Three King School lower school educators brought their passion for social studies to Philadelphia for the National Council for the Social Studies Annual Conference (NCSS), which took place from December 1-3.
The NCSS is “the largest professional association in the country devoted to social studies education,” as it is stated on the council’s website. Its membership “represents K-12 classroom teachers, college and university faculty members, curriculum designers and specialists, social studies supervisors, and leaders in the various disciplines that constitute social studies.”
“This is an opportunity to meet, talk to, and share ideas and curriculum with others to see what works for them and what I can take from that to see how it can work for my students,” said Helen Santoro, who teaches Grade 5 and has attended the annual event in the past. “It's more than just listening to a presenter; we learn from other teachers and collaboration, which is the best type of learning. Just like we teach our kids, we learn from and with each other!” she added.
The conference has taken place annually for over a century. This year, the conference included the following themes:
- Inclusive Social Studies: Who Are We?
- Starting at Home: Social Studies is Local—Where Are We?
- Collaboration in Social Studies: Building Partnerships
- Social Studies: Transcending Borders & Seeking Connections
- The Future of Social Studies—What’s Next?
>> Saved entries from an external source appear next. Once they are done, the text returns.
{"compound": "Al₂CaSi₂", "space_group": "P3̄m1", "system": "(112̄0) surface plane, 8.3 Å film", "method": "PBE+D4", "remark": "doubtful: it includes the strain energy of another functional's geometry", "E_surf [J/m^2]": 1.06}
{"compound": "CGe₅Si₃Sn₃", "space_group": "P3m1", "system": "P replacing Ge (P_Ge) (site 3 of 5), 1 in 15", "method": "PBE", "electronic DOS in a window of about ±0.4 eV centered on the Fermi energy [states/eV per atom]": 0.183}
{"compound": "Hg₃SSe₂TeZn", "space_group": "Pm", "method": "PBEsol", "calculated density [g cm⁻³]": 7.373, "average nearest-neighbour interatomic distance [angstrom]": 2.548, "a-axis lattice constant [angstrom]": 7.400, "length of lattice vector b [angstrom]": 4.275, "unit-cell parameter c [angstrom]": 7.445, "cell angle beta (conventional cell) [deg]": 109.7}
{"compound": "Mg₂O₈SiSnZn₂", "space_group": "Imm2", "method": "PBEsol", "formation energy from the elements [eV/atom]": -2.13}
H-transfer step from adsorbed CHCHCHCHCCHC to the Ru(10$\bar{1}$1) surface, CHCHCHCHCCHC* → CHCCHCHCCHC* + H* by rev-vdW-DF2 (remark: close to its periodic image, so may depend on the cell's size) => C-H bond length in the transition state (breaking bond) 1.55 Å, absolute value of the transition-state imaginary frequency, frozen slab 772 cm⁻¹, net QTAIM charge on the adsorbate in the transition state -1.41 e, zero-point energy contribution to the forward activation barrier -0.14 eV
{"compound": "low-density a-InGaZnO4 model with ρ = 4.75 g·cm⁻³", "system": "O atom (bonded to 1 In and 2 Ga at 1.86 to 2.23 Å), pristine, quenched model 5", "method": "LAK on r2SCAN geometries", "remark": "such values missed their lab check; a learned potential made the glass", "NQCC C_Q for ¹⁷O [MHz]": 4.48}
{"compound": "Ta2N", "space_group": "P-31m", "system": "Ru migration by the interstitial mechanism", "method": "RPBE on r2SCAN geometries", "remark": "not checked against measurements; a lower, disordered structure isn't counted", "migration barrier within the (001) plane [eV]": 0.66, "migration energy for three-dimensional diffusion [eV]": 1.37, "transition-state solution energy of Ru, highest saddle, vs. elemental bulk Ru [eV]": 7.17}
Calculated properties

hybrid DFT (HSE06) gives diamond-cubic Ge in Fd-3m (on the r2SCAN structure) a calculated smallest direct gap of 0.77 eV.
In the lab, NaH3Se2O6 (P21/c) shows an optical gap of 4.95 eV (α, single crystal, 293 K, optical absorption edge). LC-ωPBE predicts that monoclinic sodium trihydrogen selenite (NaH3Se2O6) in P21/c (single point on the r2SCAN geometry) has a calculated energy band gap of 11.36 eV.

Simulation summary

We ran MACE-MPA-0+D3(BJ) (machine-learned potential) on AgAlS2 [P-4m2] and found that its ΔE_f is -0.79 eV/atom.
We ran DFT (LDA) on Sc5Cr [Cmmm] (remark: not the ground state; doubtful: it includes the strain energy of another functional's geometry) and found that its ΔE_f is 0.23 eV/atom.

DFT results

Compound  Space group  Case  Theory  Result
HfGeSe4  I41/a, #88  uniaxial [100] strain of +2.4%, laterally clamped  r2SCAN meta-GGA  mean NN distance 2.503 Å; minimum distance from Hf to its nearest neighbors 2.723 Å; maximum distance from Hf to its first-shell neighbors 2.921 Å
Sc4Zn3Mg  R-3m  on the lattice of Sc4Zn3Al  r2SCAN meta-GGA  mean NN distance 2.818 Å; average distance from the Mg site to its 14 nearest neighbors 3.090 Å
W2IrNi  P4/mmm  on the lattice of W2IrRh  r2SCAN meta-GGA  mean NN distance 2.727 Å; average distance from the Ni site to its 12 nearest neighbors 2.730 Å
Ba2AuAs  Fm-3m  on the lattice of Ba2AuSb  HSE06 hybrid DFT  mean NN distance 3.584 Å; average distance from the As site to its 8 nearest neighbors 3.584 Å
GaGeO3  P-31m, #162  lattice fixed to that of GaSiO3  r2SCAN meta-GGA  mean NN distance 1.843 Å; average distance from the Ge site to its 6 nearest neighbors 1.839 Å
Mg2Ga3AlO8  R3m  -2.25% biaxial strain in the (0001) plane, other dimensions held  r2SCAN meta-GGA  mean NN distance 1.873 Å; minimum distance from O to its nearest neighbors 1.796 Å; maximum distance from O to its first-shell neighbors 2.042 Å
tantalum arsenide  I41md, #109  shear strain of +3% between the [001] and [110] directions  r2SCAN meta-GGA  mean NN distance 2.597 Å; minimum distance from Ta to its nearest neighbors 2.597 Å; maximum distance from Ta to its first-shell neighbors 2.627 Å
Zr2AuAg  P4/mmm, #123  lattice fixed to that of Zr2AuZn  GGA-PBEsol  mean NN distance 2.909 Å; average distance from the Ag site to its 12 nearest neighbors 2.982 Å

Also in attendance were Grade 3 teacher Samantha Clark and Emily Decker, who teaches Grade 2.
“I walked away feeling inspired by all the amazing educators who presented. I came away with ideas that I instantly implemented in order to benefit my students and make their experience richer and more engaging. I also came away with a long list of picture book titles to enrich my teaching,” said Decker.
“I am excited to implement more inquiry-based learning and visible learning practices in my classroom, as well as an increased commitment to Global Studies and project-based Learning. My overarching goal is to create the highest level of engagement for my students possible,” added Decker.
Santoro highlighted the importance of listening to new perspectives and keeping up with the most innovative methods of teaching, as “children learn differently than they did ten years ago, five years ago, and even two years ago.”
Before leaving for the conference, Decker had this message for her students: "Just like students, teachers are always learning!"